* _WHAT YOU WILL DO_:
In the text about a mother's trips to California, find the sentence that begins "We used maps" and list every activity it names.

* _EXCERPT TO READ_:

____

So this was the reply I got from my mother earlier this month
I was texting her to see if she had arrived at her latest getaway. The jab at L.A. made me laugh remembering how she always has been a bit of a Bay Area snob (and I’m okay with that). Dee’s heart is always in San Franciso and we all know it.
She’ll always be a California girl
This time she went to visit some college friends, see family and meet up with Alice who she’s known since kindergarten. I can’t even remember anyone’s name from my kindergarten days let alone imagine meeting up with any of them. And to be fair, she only started her trip in Los Angeles. She worked her way “home” to the Bay area along the infamous Highway 1, my favorite drive in the world. She’s always managed to get to “home” over the years. In the 1970s, summer at our house meant packing up the car for the almost 2,000-mile drive from Iowa to Cali with our mom. My sister and I would take on the ‘navigator’ and ‘stewardess’ jobs since we didn’t have driver’s licenses yet (or cell phones, yikes). We used maps, played the license plate game, and listened to the radio. Each night we'd find a not-too-shady motel and my mom would have her martini poolside while my sister and I swam. Two days later, we’d be pulling into my aunt and uncle’s house in San Mateo. My dad would fly out a couple of weeks later for his vacation and then help make the drive back.

____

* _DATA TO EXAMINE_:
Computed values

Mg₂SiS₄ (P-3m1, No. 164), +2% [11-20] uniaxial strain, lateral dimensions fixed by SCAN+rVV10 → theoretical electronic band gap 2.71 eV
Hf₃CdC₂ (P6₃/mmc, No. 194), under biaxial strain of +0.8% in the (11-20) plane by r²SCAN → lattice parameter along the a axis 3.306 angstrom, unit-cell parameter c 20.43 angstrom, ρ_calc 11.61 g/cm3, mean nearest-neighbor separation 2.407 angstrom, minimum distance from Hf to its nearest neighbors 2.226 angstrom, d_max from Hf to its first coordination shell 2.368 angstrom
CoNi₂Si₃ (P4/mmm, No. 123) by LDA (remark: doubtful: it includes the strain energy of another functional's geometry) → E_form -0.44 eV/atom
Pd3In (Pm-3m) by PBEsol+DMFT → largest persistent d-electron local moment in the paramagnet 0.031 μ_B, largest equal-time local magnetic moment of any d shell 0.673 μ_B, quasiparticle mass enhancement factor m*/m_b 1.056
C₈H₈BrNO₂ (P2₁, No. 4), shear strain of +6.75% between the [100] and [010] directions by r²SCAN+D3(BJ) → E_strain 0.786 meV/atom, shearing stress 0.378 GPa
Ba₂Au₃ (R-3m, No. 166) by MACE-MPA-0 (machine-learned potential) → frequency of the lowest Γ-point optical mode (negative values denote imaginary frequencies) 43.78 cm^-1
C₄H₁₂AgN₂O₆ (C2/c, No. 15) by r²SCAN+D3(BJ) → mean density of states in a window of roughly ±0.4 eV centred on E_F 0.108 states/eV per atom, Voigt–Reuss–Hill shear modulus 11.99 GPa, modulus of elasticity (Hill average) 31.12 GPa, ν_H 0.298
K6Fe2O5 (Cm) by HSE06 → theoretical minimum direct band gap 2.865 eV, maximum spin magnetic moment on a single atom 3.570 μ_B
ZrPtAl (P-62m, No. 189) by LDA → mean density of states in a window of roughly ±0.2 eV centred on E_F 0.447 states/eV per atom
Sc₂Ir₃PdSi₄ (P-4m2, No. 115) by HSE06 → theoretical electronic band gap 0.00 eV
CaNb2O6 (P4/mmm) by HSE06 → E_form -2.97 eV/atom; vs lab value: CaNb2O6 (Pbcn): formation enthalpy = -2664 kJ/mol (powder, 298.15 K)
VAu₇ (I4/mmm, No. 139) by SevenNet-l3i5 (machine-learned potential) → frequency of the lowest Γ-point optical mode (negative values denote imaginary frequencies) 44.15 cm^-1
Li₂MgI₄ (Cmmm, No. 65) by PET-MAD-S 1.6+D3(BJ) (machine-learned potential) → B_0 20 GPa
V₃NbAl₂N₂ (P3m1, No. 156), under biaxial strain of -1.5% in the (11-20) plane by r²SCAN → lattice parameter along the a axis 2.861 angstrom, unit-cell parameter c 13.28 angstrom, ρ_calc 5.708 g/cm3, mean nearest-neighbor separation 2.183 angstrom, minimum distance from V to its nearest neighbors 1.978 angstrom, d_max from V to its first coordination shell 2.012 angstrom
SbCl₅ (antimony pentachloride) (P6₃/mmc, No. 194), at a pressure of 1.5 GPa by HSE06+D3 → mean atomic volume 28.9 Å^3/atom; vs lab value: SbCl5 (P63/mmc) at ambient pressure: volume = 31.50 Å³/atom (diffraction)
FeTi₂Ga₂ (P4/mbm, No. 127) by PET-OMat-S (machine-learned potential) → mean atomic volume 15.0 Å^3/atom
LiSnH (P2₁/m, No. 11) by PET-OMat-S (machine-learned potential) → B_0 20 GPa
Ru₄Rh₂NiAl₇ (C2/m, No. 12) by PBEsol → Rh-site bond length averaged over the 8 nearest neighbours 2.566 angstrom
Hf₄Mo (C2/m, No. 12) by PET-OMAD-S (machine-learned potential) → frequency of the lowest Γ-point optical mode (negative values denote imaginary frequencies) 41.19 cm^-1
CuGaN₂Se₆ (P-31c, No. 163) by LDA (remark: doubtful: it includes the strain energy of another functional's geometry) → E_form 0.20 eV/atom
CaMgPH (R-3m, No. 166), under biaxial strain of -1% in the (0001) plane by TPSS → hole conductivity effective mass (directional harmonic mean) 0.460 m_0, E_strain 1.666 meV/atom, average in-plane stress (σ_xx + σ_yy)/2 (tensile > 0) -1.335 GPa
Cr₂B₃ (Cmcm, No. 63), -0.5% strain applied along the [010] axis by SevenNet-l3i5 (machine-learned potential) → mean atomic volume 7.9 Å^3/atom; vs lab value: unstrained Cr2B3 (Cmcm): volume = 8.10 Å³/atom (diffraction)
TiCuAgF₈ (P3m1, No. 156), at a pressure of 8 GPa by PBEsol (remark: doubtful) → mean density of states in a window of roughly ±0.4 eV centred on E_F 0.576 states/eV per atom, maximum spin magnetic moment on a single atom 0.170 μ_B
Bi2WO6 (C2/m), -4.5% uniaxial strain along [010], other dimensions held by PBEsol → E_strain 33.88 meV/atom, uniaxial stress σ (positive in tension) -16.53 GPa
La₂VAlO₆ (P4/mmm, No. 123) by LDA → net magnetic moment μ 0.20 μ_B/atom
Rh₃Sn₄ (R-3m, No. 166) by LDA (remark: doubtful: it includes the strain energy of another functional's geometry) → E_form -0.37 eV/atom
PuCl₃ (plutonium trichloride), freestanding sheet by PBEsol (remark: doubtful) → mean density of states in a window of roughly ±0.2 eV centred on E_F 2.191 states/eV per atom, spin polarization P close to the Fermi level 100 %
Sr3Hg2Sn2 (Immm), on the lattice of Sr3Zn2Sn2 by r²SCAN → mean density of states in a window of roughly ±0.2 eV centred on E_F 0.426 states/eV per atom
Ca₂TiSnPN₃ (Pm, No. 6) by HSE06 → theoretical electronic band gap 0.85 eV
MgHg3S4 (R3m), +4.5% biaxial strain in the (11-20) plane, other dimensions held by r²SCAN → E_strain 37.69 meV/atom, average in-plane stress (σ_xx + σ_yy)/2 (tensile > 0) 4.898 GPa
Ag2ZnSnS2Te2 (P1) by LDA (remark: doubtful: it includes the strain energy of another functional's geometry) → E_form -0.14 eV/atom
GeBiSbTe₄, freestanding sheet, biaxial strain ε_∥ = +1.2% by HLE17 → theoretical electronic band gap 0.39 eV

____

* _ANSWER TO THIS PROBLEM_:
- Using maps
- Playing the license plate game
- Listening to the radio